I think it’s kinda nice when people do it but Ryan Air have this obnoxious recording of clapping and cheering when their flights land early or on time.

FWIW I’ve noticed it mostly on a flight to Italy have experienced it on other European flights, never in the US.

I don’t think i’ve ever been on plane where the passengers applauded the landing. It does strike me as a rather silly thing to do.

Hell, if you want to acknowledge getting through a risky part of the flight, the landing’s the wrong thing to applaud anyway. Landing is, except in extremely windy or stormy conditions, generally a relatively easy and incredibly safe procedure.

The most dangerous part of any flight is generally the latter part of the takeoff, and the first half-minute or so after the plane leaves the ground. That’s the time where, if something big goes wrong like a loss of thrust, the pilots have almost no time or opportunity to catch it and make a correction before either barreling off the end of the runway, or dropping into the surrounding neighborhoods.

If Sully’s plane had sucked in those geese at 800 feet instead of 3,200, there’s a decent chance that all 155 passengers and crew, and possibly a good-sized handful of New Yorkers, would be dead.

Except that once you’ve landed pretty much all other risks (real and imagined) are gone, they’re acknowledging (to their minds) the end of any risk. What is the likelihood of the plane crashing once it has landed and is taxiing to a gate? I’m sure accidents do happen on the ground but they’re presumably much less likely to end in fiery death. :slight_smile:

I’d never seen this until the last few months, catching a few flights around Central Asia and Turkey. I’d initially thought it must have been a Russian/Ex-Soviet thing, but then seeing it on a flight in Turkey and seeing it mentioned here I guess it’s more common than I thought.

I agree with this rant. Stupid clapping outbreaks are sort of a pet peeve of mine, which I luckily encounter very infrequently. At the moment, I can only think of clapping at the end of a movie and the State of the Union Address as examples. I’ve never encountered plane clapping, but the very thought makes me shiver.

The first and only* time I recall experiencing a round of applause at landing was back when I was a teenager. (Therefore, it would have been some time in the 1970s.) The flight took place a short time after a notable crash of the same model of aircraft (it could even have been the same airline.) The recent crash was still weighing on everyone’s mind, I think, so there was a even more relief at landing than usual. It was also one of the smoothest landings I’ve ever experienced, with barely a bump at touch down. This was a US domestic flight.
*I may have been on a flight in subsequent years where there was applause, but I don’t remember it, because it isn’t the sort of thing that would phase me one way or another.

I have experienced the whole plane clap on landing.
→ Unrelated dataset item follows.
First-principles data

At the HSE06 ΔSCF on r2SCAN geometries level, a Zn atom (with a share of the trapped electrons; neighbours O at 1.95 and 2.11 Å; H at 2.01 Å; nearest metal Ga at 2.39 Å; 1.44 Å from the defect) at an O vacancy holding one H (charge -1; as H on metal; the missing O was bonded to 1 Ga and 3 Zn; nearest metals Zn at 1.4 Å, Zn at 1.9 Å, Zn at 2.0 Å, Ga at 2.3 Å and Zn at 3.3 Å) in amorphous Ga-Zn oxide (Ga:Zn = 1:5) (remark: not checked against measurements; a learned potential made the glass; it may ionize in a larger cell; metals trap two of the electrons, and in HSE06 such forms are almost never as stable as charge +1; without the cell's charged background, about 0.2 eV higher per unit of positive charge) shows a Zn 2p core-level shift (CLS) from the mean Zn binding energy in the pristine film of 0.09 eV.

It was Balkan Air, 1996, and it was an extremely rough landing which felt… a bit amateur? There was lots of sudden drops and pop-ups, side slipping, tipping the wings and other uneven flight on the way down. When that ground is rushing up at you and you can clearly see you aren’t level… you’re damn glad its not the last thing you see.

I wouldn’t call the clapping a compliment to the pilot. It was more like “we’re not dead! You didn’t kill us! Thank god its over!” sort of clapping.

That said, I’d find it unusual at the very least, simply because it’s not customary.